Last Updated on January 19, 2017, by eNotes Editorial. Word Count: 265
Parks, Gordon 1912–
A Black American writer, author of The Learning Tree, Parks is also a photographer, film director, and composer.
A Poet and His Camera [is] the new book by Gordon Parks, who has spun his poems and his photographs together to suggest a good dream, always beautiful, sometimes elusive.
Vogue, October 1, 1968.
Gordon Parks, perhaps best known for his photojournalism achievements, is a man of many talents. He has written, produced, and directed, as well as scored, this reflective memoir [The Learning Tree] based on his autobiographical novel. Parks's strongest attribute is his wonderful humanism, and ability to follow the path of an artist rather than pound out a message….
But in the matter of style, Parks has fashioned a film very much like some of the more melodramatic efforts of his white predecessors.
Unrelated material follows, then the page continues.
5.334, 16.21], [-7.002, 7.117, 18.194], [-3.216, 7.114, 18.189], [-6.979, 3.502, 18.195], [-3.24, 3.5, 18.189]]}, "structure_relaxed_in_r2scan": {"lattice_angstrom": [[0.0, 7.227, 0.0], [-7.665, 0.0, 0.0], [-1.417, -3.405, 33.33]], "species": ["Mg", "Mg", "Mg", "Mg", "Er", "Er", "Er", "Er", "N", "N", "B", "B", "N", "N", "N", "N", "N", "N", "B", "B", "B", "B", "N", "N", "N", "N", "N", "N", "B", "B", "B", "B", "B", "B", "B", "B", "N", "N", "N", "N", "N", "N", "B", "B", "B", "B", "N", "N", "B", "B", "B", "B", "N", "N", "N", "B", "N", "B", "B", "B", "N", "N", "N", "N", "N", "N", "B", "B", "B", "B", "N", "N", "N", "N", "N", "N", "B", "B", "B", "B", "B", "B", "N", "N", "N", "N", "N", "N", "B", "B", "B", "B", "B", "B", "N", "N", "N", "N", "N", "N", "B", "B", "B", "B", "B", "B", "N", "N", "N", "N", "N", "N", "B", "B", "B", "B", "B", "B", "N", "N", "N", "N", "N", "N", "B", "B", "B", "B", "B", "B", "N", "N", "N", "N", "N", "N", "B", "B", "B", "B", "B", "B", "B", "N", "N", "N", "N", "N", "B", "B", "B", "B", "B", "N", "B", "B", "B", "N", "N", "B", "N", "N", "N", "B", "N", "B", "B", "B", "B", "N", "N", "B", "B", "N", "B", "N", "N", "N", "B", "B", "B", "B", "B", "N", "N", "N", "N", "N", "N", "B", "B", "N", "Er", "Er", "Er", "Er", "Mg", "Mg", "Mg", "Mg", "Er", "Er", "Er", "Er", "Mg", "Mg", "Mg", "Mg", "Er", "Er", "Er", "Er"], "cartesian_positions_angstrom": [[-3.592, 1.517, -13.491], [-3.594, 5.116, -13.479], [-7.554, 5.142, -13.581], [-7.559, 1.493, -13.546], [-5.333, 6.903, -11.684], [-1.904, 6.998, -11.537], [-5.335, 3.282, -11.684], [-1.901, 3.369, -11.542], [-3.839, 1.33, -11.236], [-3.836, 4.941, -11.238], [-3.816, 1.859, -9.739], [-3.819, 5.464, -9.738], [0.002, 6.288, -9.58], [0.008, 2.69, -9.575], [-5.144, 6.294, -9.545], [-2.528, 6.296, -9.524], [-2.529, 2.692, -9.525], [-5.143, 2.685, -9.544], [-1.27, 1.894, -9.455], [-1.271, 5.532, -9.392], [-6.405, 2.003, -9.305], [-6.404, 5.609, -9.305], [-3.832, 0.884, -8.359], [-3.831, 4.5, -8.355], [-1.275, 4.498, -8.296], [-1.273, 0.889, -8.305], [-6.393, 4.513, -8.306], [-6.395, 0.899, -8.31], [-5.089, 0.013, -8.322], [-2.567, -0.001, -8.321], [-5.087, 3.628, -8.32], [-2.571, 3.605, -8.323], [-0.007, 3.629, -8.309], [-0.01, 0.02, -8.309], [-3.831, 1.8, -7.058], [-3.83, 5.414, -7.055], [-0.0, 2.713, -7.015], [-5.109, 6.326, -7.022], [-2.558, 2.704, -7.018], [-5.109, 2.713, -7.023], [-0.001, 6.328, -7.014], [-2.557, 6.319, -7.019], [-6.385, 5.436, -6.989], [-1.284, 5.425, -7.002], [-6.385, 1.823, -6.988], [-1.284, 1.81, -7.011], [-3.833, 0.902, -5.758], [-3.834, 4.513, -5.757], [-5.102, -0.0, -5.749], [-2.561, 3.607, -5.75], [-5.104, 3.612, -5.749], [-2.562, -0.005, -5.75], [-1.279, 4.515, -5.741], [-6.388, 4.517, -5.743], [-6.388, 0.903, -5.743],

The characters are often clichéd, despite the attempt at understanding them. And there are such unplausibilities as the hero's black girl friend taking off with a leering white boy with no motivation at all shown. Adding to a heaviness is Parks's own score, of the sudsy, punctuation type. Perhaps others are not so bugged by this type of movie music. For me it works to destroy credibility, because it gives a soap-opera effect even when the scene is solid….
Parks is obviously on the side of morality, regardless of color, and artists who follow a humanitarian path don't often fit into the see-saw patterns of their time. Hopefully, Parks will continue making films, and will always retain his ability to see life in its entirety.
William Wolf, in Cue, August 9, 1969.